Friday, September 21, 2007

"See to the nine weasels"


I believe I encountered my first reference to Sylvia Townsend Warner in the Independent several months ago. Warner was a regular short story writer for the New Yorker, posting off manuscripts to the editor from the Dorset cottage where she "kept company" with the poetess Valentine Ackland. Over the years, however, she became increasingly eccentric, and eventually refused to write anything but a series of quaint and curious stories about Fairyland, which the New Yorker never quite knew what to do with.

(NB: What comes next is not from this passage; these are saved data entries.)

{"formula": "Ni2SnSb", "sg": "Pmmn", "xc": "DFT-PBEsol", "Debye temperature (elastic) [K]": 335.0}
{"formula": "Fe2ZrSi2", "sg": "I4/mmm", "case": "(100) facet, 7.6 Å slab", "xc": "DFT-PBEsol", "WF [eV]": 4.7}
{"formula": "tetragonal SrHfO3", "sg": "I4/mcm", "case": "Hf-site Ta, with 12.5% tantalum", "xc": "DFT-r2SCAN", "remark": "doubtful: the moment doesn't fit the electron count, so bands are partly filled on this k-mesh", "total spin magnetic moment of the cell [μB]": 0.556, "maximum site-projected spin moment [μB]": 0.177}
{"formula": "Ca3Mg4Sc", "sg": "P4/mmm", "case": "(110) facet, 10.7 Å slab", "xc": "DFT-PBEsol", "near-Fermi-level density of states (DOS, window half-width ≈ 0.2 eV) [states/eV per atom]": 1.047}
{"formula": "CsAuTe", "sg": "Pmma", "xc": "DFT-PBEsol", "enthalpy of formation [eV per atom]": -0.7}
{"formula": "HfTaNb6", "sg": "Amm2", "case": "neutral Ta-on-Nb antisite (site 2 of 4), 32-atom cell", "xc": "DFT-r2SCAN", "average outward relaxation of the first-neighbor shell around the defect [Å]": 0.012, "largest atomic shift in the host crystal [Å]": 0.027}
{"formula": "beta-MgAgSb", "xc": "OFR2", "calculated bandgap energy [eV]": 0.0, "lab value": "MgAgSb (I-4c2): band gap 0.16 eV (estimate from experiment)"}
{"formula": "Ba2SrCaS4", "sg": "P2/m", "xc": "DFT-PBEsol", "G_VRH [GPa]": 30.04, "E_Hill [GPa]": 75.29, "Hill-averaged Poisson ratio": 0.253}
{"formula": "Zn2Al7", "sg": "P-31m", "case": "(10-10) facet, 4.2 Å slab", "xc": "HISS", "remark": "doubtful: it includes the strain energy of another functional's geometry", "E_surf [J m⁻²]": 1.0}
{"formula": "Ca3Mg2Al", "sg": "P4/mmm", "xc": "DFT-r2SCAN", "unit cell dimension a [Å]": 3.905, "c-axis length [Å]": 11.49, "density [g/cc]": 1.855, "mean nearest-neighbor separation [Å]": 3.336, "shortest interatomic distance [Å]": 3.267}
{"formula": "TiNb2C", "sg": "Pmn2_1", "xc": "DFT-r2SCAN", "average bond length from Ti to its 2 closest atoms [Å]": 2.083}
{"formula": "Au2AgSn4", "sg": "R-3m", "case": "(10-11) facet, 11.6 Å slab", "xc": "DFT (LDA)", "near-Fermi-level density of states (DOS, window half-width ≈ 0.2 eV) [states/eV per atom]": 0.445}
{"formula": "Y2PtZn5", "sg": "P2_1/m", "xc": "DFT-PBEsol", "near-Fermi-level density of states (DOS, window half-width ≈ 0.4 eV) [states/eV per atom]": 0.488}
{"formula": "WMnPd14", "sg": "P4/mmm", "case": "neutral Pd vacancy defect (site 4 of 5), 32-atom supercell, elemental reference states", "xc": "r²SCAN+rVV10", "defect formation energy [eV]": 1.5}
{"formula": "K4AgCl5", "sg": "I4", "case": "(100) facet, 19.1 Å slab", "xc": "PBEsol+D3", "electron affinity χ [eV]": 1.9}
{"formula": "rock-salt CrN", "xc": "DFT-PBEsol", "remark": "not the ground state", "near-Fermi-level density of states (DOS, window half-width ≈ 0.4 eV) [states/eV per atom]": 1.028, "spin polarisation of the electronic states near the Fermi level [%]": 46.83, "maximum site-projected spin moment [μB]": 1.834, "lab value": "ordered moment 2.4 μB (for Cr, in the orthorhombic phase below the Néel point, by neutron diffraction)"}
{"formula": "Mg2CdTe3", "sg": "Cc", "case": "Te-site Bi (site 1 of 3), 1 out of 18", "xc": "DFT-PBEsol", "calculated largest energy gap near the Fermi level [eV]": 1.187, "calculated occupied-unoccupied gap [eV]": 0.000}
{"formula": "Ni2GeO4", "sg": "Fd-3m", "case": "Rh substituting for Ni, 1 in 8", "xc": "AM05", "total spin magnetic moment of the cell [μB]": 13, "maximum site-projected spin moment [μB]": 1.512}
{"formula": "Ge11Si", "sg": "C2", "case": "Si-site In, 1 out of 4", "xc": "DFT-PBEsol", "remark": "doubtful", "ΔE_sub [eV]": 0.5}
{"formula": "In2Ge", "sg": "Fm-3m", "xc": "DFT-PBEsol", "Fermi-surface average of vF [10⁵ m/s]": 9.051}
{"formula": "TiMo2Ga2", "sg": "P4/mbm", "case": "(100) facet, 10.0 Å slab", "xc": "DFT-PBEsol", "E_surf [J m⁻²]": 2.8}
{"formula": "HfSbSe4", "sg": "C2/m", "case": "two-dimensional structure, 2L", "xc": "DFT-r2SCAN", "remark": "doubtful", "WF [eV]": 5.8}
{"formula": "Rb6Li2Ag4BiSb3", "sg": "Cm", "xc": "DFT-HSE06", "atomic volume [A^3/atom]": 36}
{"formula": "Sn8Ge3Si5", "sg": "Pm", "case": "Sn-site Pb (site 7 of 8), 1 out of 16", "xc": "DFT-r2SCAN", "unit cell dimension a [Å]": 8.606, "b-axis length [Å]": 4.243, "c-axis length [Å]": 12.86, "mean dopant–neighbour distance over the 4 closest atoms [Å]": 2.784, "relative change in mean atomic volume [%]": 0.526}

I can only imagine with what distaste the likes of William Shawn would have received these genteel missives. But of course, this really piqued my interest in her work, especially the later skein of stories eventually published as Kindgoms of Elfin. I bumped into a copy of her selected stories at the library last month, and checked it out. The "mainstream" short stories are indeed beutifully written, and reminded me a little of Isak Dinesen for their well-observed yet otherworldly quality. But when I came to the first of the fairy stories, The One and The Other, I was immediately fascinated. From what I'd read, I expected some kind of twee twaddle about rose petals and gossamer wings. What I found was freakishly strange. It was like being admitted to the play-pretend world of a precocious and extremely disturbed Victorian child.

The story at first seems to be a straightforward tale of the fairies absconding with a baker's child and replacing him with a changeling. All well and good. But within the first couple of pages, when the child is presented to the queen, things quickly get strange. She examines the child, approves of his protruding ears, names him Tiffany, and casually orders her underling to "see to the nine weasels:"

Every day a fasting weasel bites the child's neck and drinks its blood for three minutes. The amount of blood drunk by each successive weasel (who is weighed before and after the drinking) is replaced by the same weight of a distillation of dew, soot, and aconite. Though the blood-to-ichor transfer does not cancel human nature (the distillation is only approximate: elfin blood contains several unanalyzable components, one of which is believed to be magnetic air), it gives considerable longevity; ... "Dear little thing," said Tiphaine [the queen of Elfhame; all Warner's elfin kingdoms are matriarchies]. "I hope he won't age prematurely." For when grey hairs appear on the head of a changeling he is put out of the hill to make the rest of his way through the human world; which is why we see so many grey-haired beggars on the roads.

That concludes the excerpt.